- [ASSIGNMENT]
The whole of the data is to be reproduced exactly.

- [PROVIDED RECORDS]

____

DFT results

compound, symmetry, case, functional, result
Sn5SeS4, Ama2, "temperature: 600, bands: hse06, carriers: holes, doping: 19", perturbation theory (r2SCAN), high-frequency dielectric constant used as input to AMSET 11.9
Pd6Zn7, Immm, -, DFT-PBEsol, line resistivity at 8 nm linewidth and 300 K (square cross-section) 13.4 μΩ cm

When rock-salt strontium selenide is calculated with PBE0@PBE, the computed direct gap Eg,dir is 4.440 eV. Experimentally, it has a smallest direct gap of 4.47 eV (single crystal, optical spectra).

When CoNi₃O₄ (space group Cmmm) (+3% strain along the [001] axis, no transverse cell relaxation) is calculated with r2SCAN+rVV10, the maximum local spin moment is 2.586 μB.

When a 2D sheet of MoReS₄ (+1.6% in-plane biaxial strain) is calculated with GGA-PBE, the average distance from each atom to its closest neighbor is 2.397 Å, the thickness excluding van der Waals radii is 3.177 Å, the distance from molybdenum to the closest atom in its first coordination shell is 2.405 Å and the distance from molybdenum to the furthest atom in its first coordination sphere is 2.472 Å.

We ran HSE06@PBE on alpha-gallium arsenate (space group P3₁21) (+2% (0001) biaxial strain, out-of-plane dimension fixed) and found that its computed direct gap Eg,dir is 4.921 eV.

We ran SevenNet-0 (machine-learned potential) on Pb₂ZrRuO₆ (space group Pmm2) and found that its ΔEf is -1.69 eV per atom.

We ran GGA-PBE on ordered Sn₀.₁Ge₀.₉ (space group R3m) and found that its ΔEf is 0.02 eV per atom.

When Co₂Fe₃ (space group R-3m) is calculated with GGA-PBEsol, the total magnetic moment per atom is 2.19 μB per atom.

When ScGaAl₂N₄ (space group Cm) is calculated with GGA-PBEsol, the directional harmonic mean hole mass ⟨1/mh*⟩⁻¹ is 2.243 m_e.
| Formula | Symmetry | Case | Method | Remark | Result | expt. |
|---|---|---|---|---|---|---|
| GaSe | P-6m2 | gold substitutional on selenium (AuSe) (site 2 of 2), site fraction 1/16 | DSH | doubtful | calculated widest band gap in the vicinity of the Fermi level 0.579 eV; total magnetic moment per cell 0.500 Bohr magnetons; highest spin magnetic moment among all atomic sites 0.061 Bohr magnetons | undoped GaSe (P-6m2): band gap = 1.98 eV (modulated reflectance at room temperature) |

____

- [RESPONSE FOR THIS EXERCISE]
DFT results

compound, symmetry, case, functional, result
Sn5SeS4, Ama2, "temperature: 600, bands: hse06, carriers: holes, doping: 19", perturbation theory (r2SCAN), high-frequency dielectric constant used as input to AMSET 11.9
Pd6Zn7, Immm, -, DFT-PBEsol, line resistivity at 8 nm linewidth and 300 K (square cross-section) 13.4 μΩ cm

When rock-salt strontium selenide is calculated with PBE0@PBE, the computed direct gap Eg,dir is 4.440 eV. Experimentally, it has a smallest direct gap of 4.47 eV (single crystal, optical spectra).

When CoNi₃O₄ (space group Cmmm) (+3% strain along the [001] axis, no transverse cell relaxation) is calculated with r2SCAN+rVV10, the maximum local spin moment is 2.586 μB.

When a 2D sheet of MoReS₄ (+1.6% in-plane biaxial strain) is calculated with GGA-PBE, the average distance from each atom to its closest neighbor is 2.397 Å, the thickness excluding van der Waals radii is 3.177 Å, the distance from molybdenum to the closest atom in its first coordination shell is 2.405 Å and the distance from molybdenum to the furthest atom in its first coordination sphere is 2.472 Å.

We ran HSE06@PBE on alpha-gallium arsenate (space group P3₁21) (+2% (0001) biaxial strain, out-of-plane dimension fixed) and found that its computed direct gap Eg,dir is 4.921 eV.

We ran SevenNet-0 (machine-learned potential) on Pb₂ZrRuO₆ (space group Pmm2) and found that its ΔEf is -1.69 eV per atom.

We ran GGA-PBE on ordered Sn₀.₁Ge₀.₉ (space group R3m) and found that its ΔEf is 0.02 eV per atom.

When Co₂Fe₃ (space group R-3m) is calculated with GGA-PBEsol, the total magnetic moment per atom is 2.19 μB per atom.

When ScGaAl₂N₄ (space group Cm) is calculated with GGA-PBEsol, the directional harmonic mean hole mass ⟨1/mh*⟩⁻¹ is 2.243 m_e.
| Formula | Symmetry | Case | Method | Remark | Result | expt. |
|---|---|---|---|---|---|---|
| GaSe | P-6m2 | gold substitutional on selenium (AuSe) (site 2 of 2), site fraction 1/16 | DSH | doubtful | calculated widest band gap in the vicinity of the Fermi level 0.579 eV; total magnetic moment per cell 0.500 Bohr magnetons; highest spin magnetic moment among all atomic sites 0.061 Bohr magnetons | undoped GaSe (P-6m2): band gap = 1.98 eV (modulated reflectance at room temperature) |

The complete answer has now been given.